Resilience systems are highly attuned to learning. In nature, species and ecosystems evolve with information and feedback. In human organizations and communities, resilience is linked to their ability to seek out information, curate it, and make meaning out of feedback. All of these actions work together to trigger the next evolution of their systems.
In nature, resilience and evolution are linked. As ecosystems evolve from Type 1 ecologies to Type 3 ecologies, they become more resilient and less fragile. Adapting to changing conditions in a dynamic environment is essential to a system’s evolution and our own evolution and resilience.
Simply put, learning is critical to the adaptation process.
Let’s start with ourselves.
All living systems scale. What helps make a larger system, organization, and community become more resilient also works for us personally. So, how does our ability to learn individually help us to be more resilient? I invite you to reflect on a challenge you have had in the past.
- How did you face and overcome that challenge?
- Per the definition of resilience, what did you need to learn in order to absorb this disruption (challenge) and maintain function?
In my life, there have always been challenges and events that have disrupted how I lived, thought about the world, and built lasting relationships with others. Each of these events has triggered a reflective learning practice in me. I not only ask questions, I try to find deeper questions that aren’t easily answered. The deeper questions invite me to live with the question longer and help me avoid seeking an easier, short-term answer.
This learning practice is what helps me become more personally resistant. When I keep bumping into blocks that irritate me, I see the blocks as feedback from the system that I need to pay attention to. The lesson could be “slow down” if the traffic is messing with my ability to arrive on time for an appointment. Or the lesson might be, “I keep creating more work for myself when I am not fully present.”
Now, I ask, what am I supposed to learn from this experience? And I take that lesson into my future practice. Sometimes I need to learn the lesson multiple times before it fully integrates into my life.
Bring me an active learner and the possibilities are endless.
Organizationally I love working with people who are active learners! When a team is made up of active learners, the team is more vibrant, engaged, adaptive, and innovative. When an organization has a culture of active learning, it creates an environment where reflection, learning, and insight contribute to the adaptive capacity and resilience of the organization.
A simple takeaway from this blog is to examine your hiring, performance review, and promotion criteria for your organization or team members. We usually focus on education and experience in our hiring decisions. Each organization also adds additional criteria, like values fit, alignment with mission etc. But when we understand that learning and resilience are linked, adding the criteria of active learner to the hiring process can significantly increase our organization’s resilience over time.
During an interview I like to ask the question “Can you share something you have learned over the past year?” If the person struggles to come up with an example, it tells you that they don’t have a learning practice integrated into their work. If they struggle to identify which of the many things they have learned in the past year they want to share, that says you are in the presence of a person who has a well developed learning practice.

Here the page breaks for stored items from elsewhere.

First-principles data

rock-salt gallium(III) phosphide [Fm$\bar{3}$m] by PET-MAD-S 1.6 (machine-learned potential) → volume per atom 17 Å3/atom [observed: GaP (F-43m): volume = 20.24 Å³/atom (diffraction)]
trigonal RuRhCoAl [P3m1] by GGA-PBEsol → volume per atom 13 Å3/atom
orthorhombic Cs$_{2}$Te$_{3}$ [Cmc2$_{1}$] by r²SCAN → volume per atom 47 Å3/atom
rhombohedral CuBiS$_{2}$ [R$\bar{3}$m] by GGA-PBEsol → volume per atom 27 Å3/atom [observed: CuBiS2 (Pnma): volume = 21.85 Å³/atom (diffraction)]
monoclinic ordered Sn$_{2.5}$Si$_{0.5}$N$_{4}$ [Pm] by MS2 → volume per atom 15 Å3/atom
WC-type vanadium mononitride [P$\bar{6}$m2] by PET-OMAD-S (machine-learned potential) → volume per atom 8 Å3/atom [observed: VN (Fm-3m): volume = 8.79 Å³/atom (diffraction)]
monoclinic ordered Cd$_{0.5}$Zn$_{0.5}$S$_{0.75}$Se$_{0.25}$ [Cm] by HSE → volume per atom 23 Å3/atom
monoclinic Y$_{3}$Sc$_{3}$AsS$_{5}$ [Cm] by HISS → volume per atom 20 Å3/atom
tetragonal K$_{4}$AgCl$_{5}$ [I4] by PET-OMAD-S (machine-learned potential) → volume per atom 28 Å3/atom
triclinic ordered CuAlSeTe$_{0.5}$S$_{0.5}$ [P1] by r²SCAN → volume per atom 22 Å3/atom
Au3Bi5Sb [P31m] by GGA-PBEsol → volume per atom 26 Å3/atom
CoPt4Cu7 [P2/m] by r²SCAN → volume per atom 13 Å3/atom
Rh3CuAl2 [P4/mmm] by GGA-PBEsol → volume per atom 13 Å3/atom
tetragonal PdCoIn$_{4}$ [P4/mmm] by HSE12s → volume per atom 20 Å3/atom
tetragonal Y$_{2}$Ge$_{3}$N$_{4}$O$_{3}$ [P$\bar{4}$2$_{1}$m] by MACE-MPA-0 (machine-learned potential) → volume per atom 13 Å3/atom
SrCaZnP2 [Cmc21] by HSE → volume per atom 23 Å3/atom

From evaluation to learning practice.
Our performance reviews are frames from an evaluation perspective. If we wanted to strengthen our active learning culture because it would help us organizationally become more resilient. We might consider reframing our performance review within a learning practice framework. Questions like: What have you learned this year about your work? What have you learned about what is changing in your work, organization, and external environment? How has what you learned shifted your practice? What experiments did you try this year and what did you learn from them?
What questions can you come up with that could nurture a culture of individual and collective learning?
With performance reviews coming up this is a perfect blog
Enjoying reading this blog, Kathy. Building a culture of active learning is so needed in our sector. We cannot do this, if as organizational leaders (operations, boards), we don’t invest in building a culture of active learning. What incentives do we put in place to foster such culture? I like how you suggest paying attention to this matter during the hiring process. If we were to put a culture of active learning to our HR practices, how would HR Management be different? Thanks again for sharing a thought-provoking reflection.